Rachel took leave, started working at Tamsin’s Table, a renowned foodie mecca and admired the way that the food served to the 10 guests lucky enough to get a spot at the table was produced from the farm – and also a catalyst for celebration and relationships to form.
By the time she fell pregnant with her first daughter, Wilma, the couple’s two-bedroom flat in Elwood started to feel like a constraint. Rachel had come to Kilcunda to explore rockpools in her childhood and suddenly realised she wanted the same for her own children. Karl, a keen surfer, was not hard to convince.
Rachel teamed up with a friend, Mindy Grumley, to establish the first Udder & Hoe store and it grew out of their combined food passions for Gippsland.
The couple’s children have learned to walk on the deck in front of the shop and can explore rockpools across the road most days.

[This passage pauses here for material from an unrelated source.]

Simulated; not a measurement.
{"formula": "CaZr4(PO4)6", "space_group": "R-3", "property": "Seebeck coefficient against doping and temperature", "of": {"carriers": "electrons"}, "method": {"name": "Boltzmann equation at a constant relaxation time, on r²SCAN's bands with spin–orbit coupling", "program": "The DFT code and BoltzTraP2 26.3.1", "known_error": "In our only tests with gaps over 1 eV in r²SCAN, on three oxides and TiCoSb, whose gaps reach 2.2 eV, it fell short of all 14 measured coefficients, typically by a third."}, "notes": ["BoltzTraP2 interpolated the bands from 24 k-points that symmetry leaves distinct, and misses further points near the edges by about 4 meV.", "Each mass is that of one parabolic band with as many electrons and the same conductivity or Seebeck coefficient.", "The values without an axis are for grains of all orientations side by side.", "While one sign of carrier conducts, the coefficient depends on how the relaxation time changes with energy, and not on its length. The second set of values has scattering in proportion to the density of states, which in doped crystals missed measurements by more, nearly always falling short, and sometimes had the wrong sign.", "The highest power factor is sought among the dopings of 10¹⁷ to 10²¹ per cm³ that give the coefficient the carriers' own sign, and leave the Fermi level within 0.5 eV of the gap.", "Doping only moves the Fermi level in the static crystal's bands, which is crude at 10²¹ per cm³. Phonon drag and polarons are left out, and whether the crystal can be so doped or so heated isn't calculated.", "The remaining notes are on the crystal's structure and ground state.", "The gap in r²SCAN is typically 20 to 30% too narrow, by our tests."], "caution": "Some of these results are doubtful; see the notes after them.", "structure": {"cell": {"a": 8.857, "c": 22.641}, "sites": [["Ca", "3a", 0, 0, 0], ["Zr", "6c", 0, 0, 0.1485], ["Zr", "6c", 0, 0, 0.3613], ["P", "18f", 0.0109, 0.293, 0.7469], ["O", "18f", 0.0086, 0.1964, 0.8036], ["O", "18f", 0.0131, 0.8302, 0.917], ["O", "18f", 0.0406, 0.2132, 0.4096], ["O", "18f", 0.042, 0.2088, 0.6932]], "relaxed_in": "r²SCAN", "starting_structure": "a calculated one from the Materials Project"}, "values": {"net_doping_per_cm3": [1e+18, 1e+19, 1e+20, 1e+21], "seebeck_coefficient_microvolt_per_K": {"300 K": [-740, -542, -342, -130], "600 K": [-761, -562, -363, -157], "900 K": [-783, -584, -385, -183]}, "seebeck_coefficient_with_scattering_by_density_of_states_microvolt_per_K": {"300 K": [-766, -567, -369, -166], "600 K": [-782, -584, -385, -177], "900 K": [-793, -594, -395, -190]}, "seebeck_coefficient_by_axis_microvolt_per_K": {"a": {"300 K": [-718, -520, -320, -110], "600 K": [-756, -557, -358, -157], "900 K": [-791, -593, -395, -198]}, "c": {"300 K": [-752, -554, -354, -140], "600 K": [-763, -565, -365, -157], "900 K": [-778, -580, -381, -176]}}, "conductivity_over_relaxation_time_1e18_per_ohm_m_s": {"300 K": [0.0023, 0.023, 0.23, 2.1], "600 K": [0.0016, 0.016, 0.16, 1.4], "900 K": [0.0013, 0.013, 0.12, 1.1]}, "conductivity_over_relaxation_time_by_axis_1e18_per_ohm_m_s": {"a": {"300 K": [0.0012, 0.012, 0.12, 1.0], "600 K": [0.00079, 0.0079, 0.078, 0.67], "900 K": [0.00061, 0.0061, 0.061, 0.55]}, "c": {"300 K": [0.0044, 0.044, 0.44, 4.2], "600 K": [0.0033, 0.033, 0.33, 3.0], "900 K": [0.0025, 0.025, 0.25, 2.3]}}, "fermi_level_above_the_conduction_band_bottom_eV": {"300 K": [-0.18, -0.12, -0.06, 0.01], "600 K": [-0.39, -0.27, -0.15, -0.02], "900 K": [-0.61, -0.44, -0.26, -0.06]}, "conductivity_mass_in_electron_masses": {"300 K": [12, 12, 12, 14], "600 K": [17, 17, 17, 19], "900 K": [22, 22, 23, 25]}, "seebeck_mass_in_electron_masses": {"300 K": [6.8, 6.7, 6.6, 5.0], "600 K": [4.0, 4.0, 3.9, 3.3], "900 K": [3.1, 3.1, 3.1, 2.8]}, "highest_power_factor_over_relaxation_time_1e10_W_per_m_K2_s": {"300 K": 4.3, "600 K": 3.8, "900 K": 3.8}, "doping_at_that_power_factor_per_cm3": {"300 K": 5e+20, "600 K": 6e+20, "900 K": 9e+20}, "seebeck_coefficient_at_that_power_factor_microvolt_per_K": {"300 K": -194, "600 K": -200, "900 K": -197}, "gap_of_these_bands_eV": 4.98}, "ground_state": {"method": "r²SCAN", "program": "dft", "energy_above_hull_meV_per_atom": 0, "magnetic_order": "none"}, "notes_on_the_results": {"notes": ["The electrons are so heavy that they may hop rather than move in bands, which the calculation assumes.", "The bands have a gap of 4.98 eV, against a gap of 4.98 eV without spin–orbit coupling.", "Within 0.3 eV of their bottom, the conduction bands have minima at the zone-boundary point k = (0, 0, 1.5) (one valley) and at Γ (one valley, 0.27 eV higher). Here k is in the reciprocal axes of the conventional cell. Valleys with a barrier of under 15 meV between them count as one."]}, "run_times": {"this_property": ["r²SCAN+SOC single point with band energies, 2 runs (35 atoms, 25 k-points): 30 s (bands at 18 k-points) and 46 s (bands at 34 k-points) on 16 vCPUs (AMD EPYC).", "BoltzTraP2, band interpolation and Boltzmann transport (35 atoms, 29 bands, 24 irreducible k-points): 4 s on 4 vCPUs (AMD EPYC).", "BoltzTraP2, band interpolation and search for valleys (35 atoms, 29 bands, 24 irreducible k-points): 3 s on 4 vCPUs (AMD EPYC).", "Together these used 21 vCPU-minutes."]}}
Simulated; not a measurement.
{"formula": "Sm6NiBr10", "space_group": "P-1", "property": "relaxed structure and formation energy", "method": {"name": "r²SCAN+rVV10", "program": "our DFT code"}, "notes": ["A learned potential took the relaxation's first steps, and DFT finished it. No distortion of lower symmetry was looked for, except any that an order of spins or orbitals brings, so the crystal may be unstable against one.", "The hull is built from a list of measured and predicted phases of these elements, in the same method. Most of those were relaxed by a learned potential and then loosely by DFT, which in a few left the potential's cell as it was.", "A label such as Sm1 counts that element's sites, in the structure's order.", "Our list of phases has no other structure of this formula, so none was compared.", "Sm is calculated as trivalent, with its 4f electrons held in the core, so their moment and levels are left out. Its PAW file is pslibrary's, regenerated with an added f projector that was set by agreement with VASP."], "caution": "Some of these results are doubtful; see the notes after them.", "structure": {"cell": {"a": 7.335, "b": 9.15, "c": 9.173, "alpha": 109.26, "beta": 106.62, "gamma": 97.37}, "sites": [["Sm", "2i", 0.0219, 0.9017, 0.6957], ["Sm", "2i", 0.1228, 0.7497, 0.041], ["Sm", "2i", 0.3694, 0.1838, 0.1421], ["Ni", "1a", 0, 0, 0], ["Br", "2i", 0.0896, 0.8206, 0.3683], ["Br", "2i", 0.196, 0.6354, 0.7272], ["Br", "2i", 0.2695, 0.4632, 0.0833], ["Br", "2i", 0.3772, 0.278, 0.4732], ["Br", "2i", 0.4477, 0.0865, 0.8184]], "relaxed_in": "r²SCAN+rVV10", "before_relaxation": {"source": "a guess, made by putting other elements into another crystal's structure, and relaxing or resizing it with learned potentials", "space_group": "P-1", "cell": {"a": 7.322, "b": 9.166, "c": 9.169, "alpha": 108.05, "beta": 105.47, "gamma": 96.97}, "sites": [["Sm", "2i", 0.0278, 0.9058, 0.7025], ["Sm", "2i", 0.1235, 0.7543, 0.0456], ["Sm", "2i", 0.3603, 0.1776, 0.1341], ["Ni", "1a", 0, 0, 0], ["Br", "2i", 0.0886, 0.8251, 0.3699], ["Br", "2i", 0.2115, 0.6487, 0.7412], ["Br", "2i", 0.2568, 0.4583, 0.085], ["Br", "2i", 0.3552, 0.2785, 0.4563], ["Br", "2i", 0.451, 0.0857, 0.8181]]}}, "values": {"formation_energy_eV_per_atom": -1.807, "energy_above_hull_meV_per_atom": 0, "band_gap_eV": 0.37, "gap_is_direct": false, "least_direct_gap_eV": 0.43, "density_g_per_cm3": 5.41, "volume_Å3_per_atom": 31.75, "magnetic_order_without_4f_moments": "none", "dimensions_of_bonding": 3, "is_polar": false, "nearest_neighbours_Å": {"Sm–Ni": 2.66, "Sm–Br": 2.85}, "neighbours": {"Sm1": "1 Ni at 2.70 Å, 5 Br at 2.86 to 3.05 Å and 3 Sm (1 at 3.70 and 2 at 3.79 Å)", "Sm2 and Sm3": "1 Ni at 2.66 to 2.69 Å, 5 Br at 2.85 to 3.08 Å and 4 Sm at 3.70 to 3.91 Å", "Ni": "6 Sm (2 at 2.66, 2 at 2.69 and 2 at 2.70 Å) [octahedron, angles 87 to 93°]", "Br1, Br2 and Br3": "3 Sm at 2.92 to 3.08 Å", "Br4": "2 Sm at 2.85 and 2.86 Å (81° apart)", "Br5": "4 Sm at 3.00 to 3.05 Å"}, "lowest_mixture_of_other_formulas": [{"formula": "Sm2Br5", "space_group": "P2_1/m", "share_of_atoms": 0.412, "formation_energy_eV_per_atom": -2.094, "structure_is_by_analogy": true}, {"formula": "Sm3NiBr3", "space_group": "I4_132", "share_of_atoms": 0.412, "formation_energy_eV_per_atom": -1.424, "structure_is_by_analogy": true}, {"formula": "SmBr2", "space_group": "P6_3/mmc", "share_of_atoms": 0.176, "formation_energy_eV_per_atom": -1.971, "structure_is_by_analogy": true}], "energy_above_that_mixture_meV_per_atom": -11}, "notes_on_the_results": {"notes": ["With a gap as narrow as this crystal's, r²SCAN+rVV10 can put the wrong valley lowest, as it does in Ge.", "Through its 5 Br, Sm1 shares edges with 2 Sm, and corners with 6 Sm (Sm–Br–Sm 80 to 175°). Through its 5 Br, Sm2 shares edges with 2 Sm, and corners with 7 Sm (Sm–Br–Sm 79 to 175°). Through its 5 Br, Sm3 shares edges with 3 Sm, and corners with 5 Sm (Sm–Br–Sm 79 to 172°). That count leaves out Ni.", "The formation energy is relative to rhombohedral Sm, ferromagnetic fcc Ni and solid Br₂.", "Holding 4f in the core leaves false steps in formation energy from one lanthanide to the next. The energy above the hull mostly cancels these steps. A frozen 4f shell overstates the lanthanides' contraction. In our r²SCAN tests against measured cells, insulators' volumes were typically 2% too large with Pr or Nd and 1 to 2% too small with Dy to Tm, against 0.5% too large with Y, La or Lu. Sm's empty 4f level may really lie below the conduction band, and narrow the gap. Sm is really divalent in salts such as its diiodide, but is held trivalent here. So this crystal may really lie above a mixture that holds Sm²⁺.", "No lower state came from starting with parallel or opposed spins.", "The band gap is indirect, from the zone-boundary point k = (0.5, 0, 0) to the zone-boundary point k = (0.5, 0, −0.5). The least direct gap lies at the zone-boundary point k = (0.5, 0, −0.5). Here k is in the reciprocal axes of the conventional cell.", "In r²SCAN+rVV10, a gap as narrow as this crystal's is often half the real one, or less."], "on_the_method": {"known_error": "On compounds with a large volume per atom in our tests, it missed measured formation enthalpies by 0.06 eV per atom and volumes by 1.7% on average. Its competing phases and elements may have used any of our builds. Put on one zero, their energies agreed within 0.13 meV per atom in nine of ten, but about one magnetic run in fifty ended in another state."}}, "run_times": {"relaxation_and_ground_state": ["The learned potential PET-OMat, first guess at the structure, which DFT may not use (17 atoms): 12 s on 4 vCPUs (AMD EPYC).", "Our DFT code, r²SCAN+rVV10 single point, 11 runs: from 10 s (17 atoms, 36 k-points, light settings) to 54 s (34 atoms, 24 k-points, spin-polarised, light settings) on 16 vCPUs (Intel Xeon), summing to 5.2 min.", "Our DFT code, r²SCAN+rVV10 relaxation (17 atoms, 36 k-points, 6 steps): 32 s on 16 vCPUs (Intel Xeon).", "Our DFT code, r²SCAN+rVV10 single point with band energies, 2 runs (17 atoms, 48 k-points): 28 s (bands at 46 k-points) and 29 s (bands at 156 k-points) on 16 vCPUs (Intel Xeon).", "Together these used 1.8 vCPU-hours."]}}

“The city is great for a lot of people, but for me, the community around Kilcunda provided what the city couldn’t,” Rachel says.
“It got to the point in Melbourne that every time I looked around people were looking down at phones, they didn’t want to look strangers in the eye and everyone was on their own little journey.
“When we moved here, the thing I noticed most was that people had time for a chat and they also wanted to chat.
“Opening up a business rurally is one of the most wonderful ways to make the transition to the country because you are opening up yourself to people through your business.
“If I hadn’t moved out here to create a business like Udder & Hoe I would have eventually met a lot of wonderful people, but the business fast-tracked that a lot.”
For a person once almost welded to a suitcase, the joys of travel have been displaced by a daily pleasure in living the life she had longed for.
“I’m not even plotting my next overseas adventure. I don’t know why that is, but I definitely don’t feel the need to go,” Rachel says.
“Enjoying slow food also means embracing slow living. If you slow down to enjoy your food it will affect the rest of your life in a positive way.
“There are challenges – it is tough to find and keep staff who are focused and share your drive and passion, but it’s worth it.
“I hope more people discover local food down here and that there are more small businesses, more families moving for the same reasons we did.”